As I write, Twitter shares trade for just over $40, so your one hundred shares would be worth about $4000.  So you could announce to the world that a particular Bitcoin you own (strictly, a transaction output) is for sale and that you will give whoever buys it all the rights associated with the twitter shares… e.g. dividends, votes, etc.  You don’t plan to transfer the share through the regular equity settlement systems in your country, though; you’ll remain the registered owner there… but provided you are trustworthy, the recipient will trust you to pass on the benefits you receive to them.

A Bitcoin today trades for about $300.  So if you could find somebody who trusts you, they might be willing to pay you about $4300 for your special bitcoin ($300 for the Bitcoin plus $4000 for the rights to the shares).  Perhaps they’d demand a discount to account for the ongoing counterparty risk they have to you.  So let’s imagine they offer to pay you $4000 to keep the maths simple.

To make it interesting, let’s imagine that Alice is willing to buy 25% of your holding ($1000, or 3.33 XBT) and Bob wants 75% ($3000 or 10 XBT).  What we want is for them to transfer these coins to you and for you to transfer your “special” (or, colored) coin to them so that, once you’re done, you have 13.33 XBT and they have a share of the colored coin.

Graphically, this is what it might look like:

Colored Coin Diagram

In this picture, we see that a Bitcoin transaction has been constructed that has the following interesting properties (in reality, it may be done as a sequence of transactions and I’m not 100% sure you could actually do it this way for real on the current Bitcoin network but the concepts remain the same so we’ll stick with this for the purposes of this post)

  1. Alice and Bob pay their agreed amounts of Bitcoins into the transaction (i.e. their 25% and 75% share of the costs) – colored green in the diagram
  2. I pay in the coin I have previously asserted to be “equivalent” to 100 twitter shares – colored orange in the diagram
  3. Alice and Bob receive 25% and 75%, respectively, of the special (colored) coin so that everybody can now see that they are the owner of the coin, and hence entitled to their shares of any benefits associated with the shares – shown in orange on the right-hand side
  4. I receive Alice and Bob’s payments – shown in green on the right.

Easy, right? Well…. not quite.

The problem is step 3.  If you are an independent third party arbitrating a future dispute, how do you know that the 0.25 XBT and 0.75 XBT received by Alice and Bob relate to the ‘colored’ 1XBT I paid in?  What would have happened if I had also paid somebody else 0.75 XBT in that transaction? How would we know one of these payments was the special colored coin and one was just a regular bitcoin?
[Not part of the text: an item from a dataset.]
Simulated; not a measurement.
{"material": "amorphous Al₅₃Ba₂₂Hf₁₃Sr₁₂ oxide", "family": "amorphous high-κ oxides", "design": {"base": "Al", "second": "Hf", "second_percent": 13, "third": "Ba", "third_percent": 22, "fourth": "Sr", "fourth_percent": 12, "nitrogen": 0}, "nominal_atomic_percent": {"Al": 22.13, "Ba": 9.19, "Hf": 5.43, "O": 58.25, "Sr": 5.01}, "method": "One cell of this glass, which learned potentials quenched from the melt and DFT then relaxed. One cell's values scatter about the glass's. Springs kept the hot anions from pairing. So fast a quench leaves more disorder than a real glass has, and the composition may really crystallise or unmix. VASP then calculated the cells in r²SCAN+rVV10 at one k-point, without spin. A cell counts as relaxed if no force is over 0.15 eV/Å. A learned potential proposes how the ions follow a strain or a field, and directions in which it slides are pinned. That can leave one cell's modulus a fifth too high. The moduli are Voigt's averages, an upper bound. Neighbours are counted within 1.32 times the cation's usual distance to its three nearest anions, and their means are over the cations. The mean bond length averages each kind of bond's median. The formation energy is from the elements' crystals and molecules, whose runs had their own cutoff and k-meshes, with no correction. The electrons' responses are plain r²SCAN's. The spectrum is of independent electrons on a finer mesh, with the empty bands raised by HSE06's shift. Tauc's line is fitted where α is 30,000 to 200,000 per cm, and no gap is given where it ends well below the cells' lowest transitions. The index is at 633 nm, from ε∞ in a finite field, with that spectrum's dispersion.", "check_against_measurements": {"summary": "Against measurements on dense films and bulk glasses of oxides and oxynitrides, this method's mean error, and its root-mean-square error in a change, were: density 1% low and 5% (45 cases); Young's modulus 18% low and 21% (29 cases); index 1% high and 3% (34 cases); dielectric constant κ 3% low and 37% (76 cases); Tauc gap 13% low and 23% (31 cases, and 1 with no value). Over amorphous materials of all sorts, they were 1% high and 2% for 50 bond lengths, and 1% high and 13% for 53 coordination numbers. No formation energy or thermal conductivity was compared.", "properties": {"density": {"bar": "met", "least_change_taken_as_resolved": "12%"}, "Young's modulus": {"bar": "missed, with an error in a change of 21% (23% among films), against a bar of 11% and 64% for predicting no change", "least_change_taken_as_resolved": "26%"}, "refractive index": {"bar": "missed, with an error in a change of 4.1% among films, against a bar of 3.5% and 19% for predicting no change", "least_change_taken_as_resolved": "7%"}, "dielectric constant κ": {"bar": "missed, with an error in a change of 37% (45% among films), against a bar of 15% and 90% for predicting no change", "least_change_taken_as_resolved": "57%"}, "Tauc gap": {"bar": "missed, with an error in a change of 23%, against a bar of 9% and 39% for predicting no change", "least_change_taken_as_resolved": "26%"}, "mean bond length": {"bar": "missed, with an error in a change of 2.7% among films, against a bar of 2% and 22% for predicting no change", "least_change_taken_as_resolved": "4%"}, "mean coordination number": {"bar": "missed, with an error in a change of 13% (15% among films), against a bar of 10% and 69% for predicting no change", "least_change_taken_as_resolved": "17%"}}}, "atoms_in_the_cell": {"Al": 22, "Ba": 9, "Hf": 5, "O": 57, "Sr": 5}, "density_g_per_cm3": 4.59, "youngs_modulus_gpa": 70.074, "mean_coordination": 5.415, "mean_bond_length_angstrom": 2.24, "formation_energy_ev_per_atom": -3.309, "bulk_modulus_gpa": 65.745, "shear_modulus_gpa": 26.496, "failures": [], "structure_from_the_learned_potential": {"cubic_cell_side_angstrom": 11.395, "positions_angstrom": {"Al": [[7.488, 1.0, 9.044], [8.522, 1.102, 0.522], [4.389, 4.272, 1.09], [3.455, 4.822, 9.236], [2.876, 0.455, 4.566], [1.181, 10.953, 2.836], [0.305, 3.148, 4.773], [10.635, 8.25, 8.255], [10.694, 0.388, 4.623], [7.513, 6.3, 3.925], [5.418, 8.88, 3.875], [9.368, 11.044, 6.711], [7.41, 3.729, 2.152], [5.578, 3.121, 7.92], [3.557, 6.204, 3.656], [2.127, 8.389, 3.478], [9.393, 7.403, 11.316], [3.459, 8.466, 5.993], [7.997, 7.267, 9.233], [5.618, 3.882, 4.731], [2.388, 8.08, 9.163], [2.952, 3.154, 3.418]], "Ba": [[11.309, 10.096, 11.28], [2.132, 2.19, 10.985], [9.161, 3.78, 9.861], [6.255, 6.711, 0.832], [1.755, 6.232, 0.532], [5.867, 0.161, 5.88], [1.682, 5.456, 6.611], [5.282, 1.043, 2.091], [8.513, 9.8, 2.974]], "Hf": [[6.854, 9.795, 11.002], [2.517, 1.937, 7.459], [3.444, 9.703, 1.076], [10.95, 2.074, 1.915], [9.501, 5.79, 6.453]], "O": [[1.775, 6.654, 3.35], [3.83, 1.857, 4.223], [5.354, 9.236, 0.735], [6.932, 2.647, 8.892], [3.153, 0.197, 6.28], [4.029, 5.783, 1.944], [6.655, 7.719, 3.363], [1.163, 0.635, 4.344], [1.528, 2.915, 5.988], [10.879, 4.672, 5.192], [7.278, 11.347, 0.866], [10.819, 0.622, 6.404], [6.681, 3.0, 3.597], [6.47, 5.418, 5.009], [8.883, 11.319, 5.011], [1.191, 3.417, 3.262], [8.051, 0.489, 7.47], [2.042, 9.033, 5.104], [9.172, 4.085, 7.298], [8.362, 8.711, 0.516], [8.592, 2.657, 1.387], [3.056, 10.875, 3.04], [0.768, 8.745, 8.964], [1.799, 0.656, 8.735], [3.661, 4.52, 10.923], [2.577, 6.356, 9.152], [9.958, 0.457, 1.216], [8.072, 5.326, 2.542], [3.545, 11.343, 0.114], [8.33, 6.161, 10.612], [9.565, 8.12, 9.644], [6.092, 3.989, 1.029], [2.317, 3.635, 8.588], [10.938, 6.752, 7.398], [2.798, 8.686, 10.81], [4.894, 4.735, 8.237], [5.953, 2.98, 6.2], [3.248, 8.729, 7.749], [1.526, 9.242, 2.0], [6.607, 8.191, 9.689], [9.03, 6.71, 4.688], [3.901, 8.211, 3.103], [8.041, 6.706, 7.613], [10.771, 7.113, 0.862], [1.029, 0.765, 1.53], [11.315, 3.387, 0.558], [8.785, 1.165, 10.206], [6.378, 11.112, 9.557], [5.103, 8.961, 5.642], [10.399, 2.121, 4.01], [3.469, 2.971, 1.753], [4.401, 1.81, 8.139], [6.0, 10.483, 3.589], [10.963, 10.469, 3.435], [10.036, 9.552, 7.285], [3.938, 4.459, 4.198], [3.623, 6.773, 5.441]], "Sr": [[4.006, 10.901, 9.126], [5.706, 6.689, 6.955], [1.078, 10.367, 6.98], [8.442, 2.488, 5.739], [10.648, 5.799, 3.012]]}}, "structure_relaxed_by_dft": {"cubic_cell_side_angstrom": 11.378, "positions_angstrom": {"Al": [[7.487, 1.011, 9.047], [8.539, 1.111, 0.538], [4.389, 4.251, 1.092], [3.435, 4.801, 9.222], [2.874, 0.449, 4.552], [1.176, 10.931, 2.823], [0.3, 3.148, 4.758], [10.615, 8.242, 8.24], [10.68, 0.394, 4.612], [7.488, 6.304, 3.917], [5.396, 8.874, 3.85], [9.359, 11.058, 6.711], [7.418, 3.732, 2.145], [5.567, 3.111, 7.924], [3.55, 6.184, 3.647], [2.103, 8.366, 3.461], [9.377, 7.388, 11.301], [3.448, 8.447, 5.982], [7.979, 7.273, 9.218], [5.612, 3.867, 4.734], [2.376, 8.049, 9.159], [2.946, 3.14, 3.428]], "Ba": [[11.281, 10.092, 11.242], [2.167, 2.152, 10.959], [9.173, 3.774, 9.844], [6.226, 6.704, 0.805], [1.716, 6.134, 0.526], [5.863, 0.149, 5.896], [1.687, 5.45, 6.594], [5.276, 1.034, 2.082], [8.494, 9.81, 2.962]], "Hf": [[6.848, 9.792, 10.995], [2.494, 1.919, 7.444], [3.432, 9.661, 1.08], [10.967, 2.101, 1.908], [9.471, 5.793, 6.443]], "O": [[1.769, 6.626, 3.344], [3.842, 1.847, 4.224], [5.356, 9.224, 0.754], [6.903, 2.65, 8.929], [3.136, 0.185, 6.269], [4.025, 5.763, 1.943], [6.622, 7.706, 3.342], [1.163, 0.655, 4.317], [1.545, 2.922, 5.956], [10.839, 4.661, 5.186], [7.283, 11.346, 0.865], [10.824, 0.637, 6.394], [6.687, 3.004, 3.592], [6.474, 5.402, 5.014], [8.872, 11.328, 5.008], [1.183, 3.406, 3.24], [8.051, 0.545, 7.459], [2.028, 9.0, 5.094], [9.129, 4.092, 7.297], [8.364, 8.717, 0.505], [8.625, 2.678, 1.389], [3.049, 10.85, 3.034], [0.768, 8.735, 8.944], [1.775, 0.633, 8.725], [3.665, 4.488, 10.904], [2.547, 6.323, 9.15], [9.958, 0.457, 1.25], [8.056, 5.338, 2.533], [3.564, 11.308, 0.115], [8.306, 6.154, 10.594], [9.56, 8.099, 9.632], [6.091, 3.961, 1.026], [2.295, 3.619, 8.57], [10.92, 6.743, 7.385], [2.787, 8.65, 10.802], [4.87, 4.725, 8.218], [5.943, 2.963, 6.204], [3.243, 8.687, 7.74], [1.507, 9.226, 1.989], [6.585, 8.192, 9.684], [9.0, 6.732, 4.685], [3.88, 8.216, 3.069], [8.025, 6.727, 7.594], [10.754, 7.094, 0.867], [1.04, 0.766, 1.516], [11.353, 3.391, 0.523], [8.801, 1.151, 10.199], [6.38, 11.097, 9.531], [5.085, 8.952, 5.617], [10.383, 2.123, 3.994], [3.467, 2.961, 1.764], [4.374, 1.807, 8.137], [5.996, 10.478, 3.588], [10.957, 10.429, 3.456], [10.009, 9.557, 7.293], [3.934, 4.445, 4.205], [3.629, 6.76, 5.416]], "Sr": [[4.003, 10.859, 9.112], [5.691, 6.684, 6.955], [1.067, 10.334, 6.962], [8.428, 2.501, 5.7], [10.622, 5.864, 3.04]]}}, "run_times": ["melt and quench on the learned potential PET-MAD-S 1.6 (with VASP's single points, to correct its pressure), 6 runs (98 to 101 atoms): 5,209 to 8,674 s each on 4 vCPUs (AMD EPYC).", "r²SCAN+rVV10 relaxation in VASP, 6 runs (98 to 101 atoms): 376 to 1,388 s each on 16 vCPUs (AMD EPYC).", "r²SCAN response to a field in VASP, 4 runs (98 to 101 atoms): 1,447 to 1,989 s each on 16 vCPUs (AMD EPYC, Intel Xeon).", "r²SCAN+rVV10 force constants in VASP, 4 runs (98 to 101 atoms): 819 to 1,500 s each on 16 vCPUs (AMD EPYC, Intel Xeon).", "r²SCAN+rVV10 elastic constants in VASP, 6 runs (98 to 101 atoms): 766 to 2,584 s each on 16 vCPUs (AMD EPYC, Intel Xeon).", "HSE06 levels in VASP, 4 runs (98 to 101 atoms): 216 to 371 s each on 16 vCPUs (AMD EPYC).", "r²SCAN optical spectrum in VASP, 4 runs (98 to 101 atoms): 677 to 1,371 s each on 16 vCPUs (AMD EPYC)."]}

it. A hop moves an O or H by over 1.5 Å to another site, or changes what an H is bonded to. It keeps any trapped electrons all the way, and in r²SCAN has a barrier back of at least 0.15 eV. Its barrier is r²SCAN's highest saddle over the start, with no zero-point energy or correction for images. Where it has several, another may be higher in a hybrid or with its zero-point energy, and so slower. Its end may fall further. A single hop may be undone, so these aren't the activation energies of diffusion. A hop is a site's lowest of its sort in r²SCAN, even where the defect would sooner ionise. A site has no value where none of that sort was converged, so those that have one needn't be typical. Nor has it one in a method in which the hop is shallow, with a filled level at its start or saddle over the conduction edge or within 0.3 eV of it. Against the RPA at the same structures, 36 barriers of defects with H were on average 12% lower in r²SCAN, and 7 to 8% in HSE06 and DD-PBE0, while HISS's scattered by 12%. For 24 of bare vacancies, the root mean square difference was 5% in HSE06 and DD-PBE0, 10% in r²SCAN and 14% in HISS. Converged again in cells eight times as large, in r²SCAN at the lower cutoff, 61 barriers moved by 0.10 eV (root mean square; 12% of their mean), and most where the defect rearranges the film widely. Nine more had saddles whose filled level lay over r²SCAN's conduction edge or within 0.3 eV of it, and at least four of those ionised. Even with their electrons kept at the defect, the nine fell by 25% on average (17% in HSE06 at those structures), and two by over 75%. We found no measured barrier or rate that is known to be this defect's, so these values are unchecked. Models of films' anneals and transistors' drift that were built on like calculations have missed their tests against measurements."], "members": [{"member": "cell 3, site 73 (InGaZn)", "note": "Its defect led to a lower form of the cell.", "r²SCAN": 1.26, "HSE06": 1.4, "DD-PBE0": 1.43, "HISS": 1.64, "HSE06, relaxed": 1.38}, {"member": "cell 4, site 151 (In2Ga)", "r²SCAN": 1.32, "HSE06": 1.34, "DD-PBE0": 1.36, "HISS": 1.43, "HSE06, relaxed": 1.35}, {"member": "cell 5, site 76 (Zn4)", "r²SCAN": 1.62, "HSE06": 1.76, "DD-PBE0": 1.78, "HISS": 2.05, "HSE06, relaxed": 1.75}, {"member": "cell 6, site 130 (InZn2)", "HSE06": 1.43, "DD-PBE0": 1.46, "HISS": 1.71, "HSE06, relaxed": 1.42}], "agreement": {"margin": 0.05, "all methods": {"on_each_member's_sign": {"agree": 4, "disagree": 0}, "on_each_pair's_order": {"agree": 4, "disagree": 1, "too_close_to_tell": 1}}, "DD-PBE0 against HSE06": {"on_each_member's_sign": {"agree": 4, "disagree": 0}, "on_each_pair's_order": {"agree": 5, "disagree": 0, "too_close_to_tell": 1}, "mean_difference": 0.025, "mean_absolute_difference_as_percent_of_the_mean_size": 1.7, "mean_absolute_difference_in_changes_between_members_as_percent_of_their_mean_size": 3.1}, "HISS against HSE06": {"on_each_member's_sign": {"agree": 4, "disagree": 0}, "on_each_pair's_order": {"agree": 5, "disagree": 0, "too_close_to_tell": 1}, "mean_difference": 0.225, "mean_absolute_difference_as_percent_of_the_mean_size": 15.2, "mean_absolute_difference_in_changes_between_members_as_percent_of_their_mean_size": 49.6}, "HSE06, relaxed against HSE06": {"on_each_member's_sign": {"agree": 4, "disagree": 0}, "on_each_pair's_order": {"agree": 4, "disagree": 0, "too_close_to_tell": 2}, "mean_difference": -0.0075, "mean_absolute_difference_as_percent_of_the_mean_size": 0.8, "mean_absolute_difference_in_changes_between_members_as_percent_of_their_mean_size": 7.0}, "r²SCAN against HSE06": {"on_each_member's_sign": {"agree": 3, "disagree": 0}, "on_each_pair's_order": {"agree": 2, "disagree": 1}, "mean_difference": -0.1, "mean_absolute_difference_as_percent_of_the_mean_size": 6.7, "mean_absolute_difference_in_changes_between_members_as_percent_of_their_mean_size": 28.6}}}]}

Worse, what would happen if Alice or Bob somehow temporarily forgot their coins were special and spent them as if they were normal coins? They could lose a fortune! It would be helpful if their wallet software warned them. Which means the wallet would need to be able to tell automatically. Worse, what if Bob used his colored coin as part-payment for a larger expense, with regular coins making up the difference?  How on earth would the recipient interpret their receipt of a transaction output that was formed from combining colored and non-colored coins?!

The answer is that there is nothing in the core bitcoin system that allows you to tell.  So various conventions have been proposed.  The simplest is one that just relies on ordering, but there are others, none of them particularly satisfactory.  But it’s being worked on.   I think one piece of work in particular has helped in this space by generalising this problem by introducing the idea of a “color kernel“, whose job it is to decide which outputs are related to which types of coin.  Projects such as bitcoinx are working on implementing a system based on these concepts.

In a future post, I’ll discuss a very different model, that of mastercoin.